* **Activity**: In the thread about scaling_min_freq, what type of field does Dhananjay Ugwekar offer to add in the policy struct?

I guess, this part we can fix by documenting correctly ?

>> Moreover, it would tell the
>> driver how far it could go with that.

Sorry, I didnt understand this part.

>>
>> IMV it would be bettwr to have a separate interface for this kind of tuning.

I feel like we can incorporate this change cleanly enough into scaling_min_freq, 
without adding a new interface which might further confuse the user. But please 
let me know your concerns and thoughts.

Thanks,
Dhananjay
Viresh Kumar Oct. 10, 2024, 10:07 a.m. UTC | #3
On 10-10-24, 15:24, Dhananjay Ugwekar wrote:
> Sure, that also works for us, if it is okay with you and Rafael, I can add the 
> u64 field in policy struct.

Let Rafael continue the discussion on the whole idea first, if we are aligned,
then you can make this change.

* **Dataset**:

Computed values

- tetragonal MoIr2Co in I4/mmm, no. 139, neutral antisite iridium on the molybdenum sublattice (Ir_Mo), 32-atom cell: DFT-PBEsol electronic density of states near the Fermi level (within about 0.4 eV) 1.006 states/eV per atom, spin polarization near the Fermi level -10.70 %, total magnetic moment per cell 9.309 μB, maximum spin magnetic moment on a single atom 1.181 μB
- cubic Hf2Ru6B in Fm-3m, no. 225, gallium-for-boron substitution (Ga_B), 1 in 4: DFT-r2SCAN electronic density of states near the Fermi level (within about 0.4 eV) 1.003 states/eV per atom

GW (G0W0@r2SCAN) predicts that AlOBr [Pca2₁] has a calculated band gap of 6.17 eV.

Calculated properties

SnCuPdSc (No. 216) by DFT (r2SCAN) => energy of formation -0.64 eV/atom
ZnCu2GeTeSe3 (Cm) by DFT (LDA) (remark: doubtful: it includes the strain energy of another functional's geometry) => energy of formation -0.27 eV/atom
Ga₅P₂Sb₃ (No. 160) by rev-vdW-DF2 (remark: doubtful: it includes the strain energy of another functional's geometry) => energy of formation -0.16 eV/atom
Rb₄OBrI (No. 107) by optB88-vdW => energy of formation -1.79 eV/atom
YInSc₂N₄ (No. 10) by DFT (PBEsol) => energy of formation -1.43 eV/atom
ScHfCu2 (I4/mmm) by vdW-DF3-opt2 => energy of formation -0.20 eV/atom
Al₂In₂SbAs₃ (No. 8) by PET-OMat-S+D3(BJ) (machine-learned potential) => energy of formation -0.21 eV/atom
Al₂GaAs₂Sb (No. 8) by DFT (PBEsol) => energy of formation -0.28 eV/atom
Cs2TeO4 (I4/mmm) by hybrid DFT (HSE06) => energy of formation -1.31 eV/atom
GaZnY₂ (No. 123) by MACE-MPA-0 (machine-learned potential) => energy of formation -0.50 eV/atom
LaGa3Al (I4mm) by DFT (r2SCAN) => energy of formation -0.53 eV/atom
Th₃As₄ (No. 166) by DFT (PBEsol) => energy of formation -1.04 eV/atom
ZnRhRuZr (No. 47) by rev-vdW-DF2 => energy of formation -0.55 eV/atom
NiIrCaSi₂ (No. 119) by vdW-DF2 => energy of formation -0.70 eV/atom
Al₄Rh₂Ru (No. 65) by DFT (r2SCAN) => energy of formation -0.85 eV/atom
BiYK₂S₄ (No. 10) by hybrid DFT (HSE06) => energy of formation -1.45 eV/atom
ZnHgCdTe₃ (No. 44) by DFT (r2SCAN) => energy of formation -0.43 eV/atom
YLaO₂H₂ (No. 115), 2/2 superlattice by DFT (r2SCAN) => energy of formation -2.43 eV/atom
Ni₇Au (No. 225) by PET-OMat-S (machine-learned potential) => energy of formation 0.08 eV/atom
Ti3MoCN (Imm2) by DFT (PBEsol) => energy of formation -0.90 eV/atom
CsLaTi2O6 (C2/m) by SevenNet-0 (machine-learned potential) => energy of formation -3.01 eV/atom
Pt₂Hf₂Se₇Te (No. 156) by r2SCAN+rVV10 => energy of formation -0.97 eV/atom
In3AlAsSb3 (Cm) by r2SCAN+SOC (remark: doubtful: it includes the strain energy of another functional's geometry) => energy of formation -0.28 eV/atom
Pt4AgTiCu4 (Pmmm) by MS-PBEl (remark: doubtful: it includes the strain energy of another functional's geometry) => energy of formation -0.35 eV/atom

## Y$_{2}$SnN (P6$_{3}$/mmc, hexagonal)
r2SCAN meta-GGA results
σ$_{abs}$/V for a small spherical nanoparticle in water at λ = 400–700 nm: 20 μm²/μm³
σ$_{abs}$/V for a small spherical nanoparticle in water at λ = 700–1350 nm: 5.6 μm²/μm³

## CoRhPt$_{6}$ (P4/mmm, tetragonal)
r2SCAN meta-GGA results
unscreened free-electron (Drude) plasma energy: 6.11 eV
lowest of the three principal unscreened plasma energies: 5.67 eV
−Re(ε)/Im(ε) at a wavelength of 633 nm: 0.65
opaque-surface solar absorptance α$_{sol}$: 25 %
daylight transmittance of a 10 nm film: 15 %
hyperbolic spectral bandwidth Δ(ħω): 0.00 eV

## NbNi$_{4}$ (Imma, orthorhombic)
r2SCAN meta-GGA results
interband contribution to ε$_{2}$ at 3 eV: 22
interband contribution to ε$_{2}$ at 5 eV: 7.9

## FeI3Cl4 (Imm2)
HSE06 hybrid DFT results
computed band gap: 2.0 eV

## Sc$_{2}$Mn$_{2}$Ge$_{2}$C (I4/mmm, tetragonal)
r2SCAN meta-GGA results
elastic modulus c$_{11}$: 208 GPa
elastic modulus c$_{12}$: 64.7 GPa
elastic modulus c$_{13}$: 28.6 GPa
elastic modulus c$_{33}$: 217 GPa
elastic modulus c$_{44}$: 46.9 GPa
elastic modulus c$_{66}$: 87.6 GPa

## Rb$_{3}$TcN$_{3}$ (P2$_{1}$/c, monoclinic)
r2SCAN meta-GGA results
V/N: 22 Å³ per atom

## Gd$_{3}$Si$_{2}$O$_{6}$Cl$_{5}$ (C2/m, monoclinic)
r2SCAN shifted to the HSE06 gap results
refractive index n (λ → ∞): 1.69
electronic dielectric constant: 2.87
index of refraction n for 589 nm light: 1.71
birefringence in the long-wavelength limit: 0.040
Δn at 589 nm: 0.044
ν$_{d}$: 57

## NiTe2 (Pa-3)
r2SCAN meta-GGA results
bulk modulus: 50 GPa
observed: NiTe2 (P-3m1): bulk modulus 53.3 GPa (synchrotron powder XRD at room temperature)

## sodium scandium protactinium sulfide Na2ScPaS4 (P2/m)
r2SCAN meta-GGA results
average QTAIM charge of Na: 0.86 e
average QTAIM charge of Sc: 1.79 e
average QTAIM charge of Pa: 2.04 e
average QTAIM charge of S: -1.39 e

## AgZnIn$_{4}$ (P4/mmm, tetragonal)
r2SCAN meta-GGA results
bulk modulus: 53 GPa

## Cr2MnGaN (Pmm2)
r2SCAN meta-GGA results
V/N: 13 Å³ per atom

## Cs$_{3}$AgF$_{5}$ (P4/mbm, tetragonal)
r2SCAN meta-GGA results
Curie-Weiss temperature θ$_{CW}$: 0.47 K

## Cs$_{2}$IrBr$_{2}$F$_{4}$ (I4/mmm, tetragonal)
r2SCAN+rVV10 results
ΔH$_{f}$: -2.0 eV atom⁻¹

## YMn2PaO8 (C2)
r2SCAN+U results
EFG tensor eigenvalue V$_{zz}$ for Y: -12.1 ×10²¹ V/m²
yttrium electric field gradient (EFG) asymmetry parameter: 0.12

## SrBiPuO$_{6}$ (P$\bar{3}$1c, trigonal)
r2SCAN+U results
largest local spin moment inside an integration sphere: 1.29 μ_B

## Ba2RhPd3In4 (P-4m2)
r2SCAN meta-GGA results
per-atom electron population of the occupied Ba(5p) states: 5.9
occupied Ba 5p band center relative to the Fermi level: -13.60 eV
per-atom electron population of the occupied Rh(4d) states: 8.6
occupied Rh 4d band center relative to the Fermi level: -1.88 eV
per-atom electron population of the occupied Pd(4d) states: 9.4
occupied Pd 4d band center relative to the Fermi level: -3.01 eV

* **Result of this task**: A u64 field.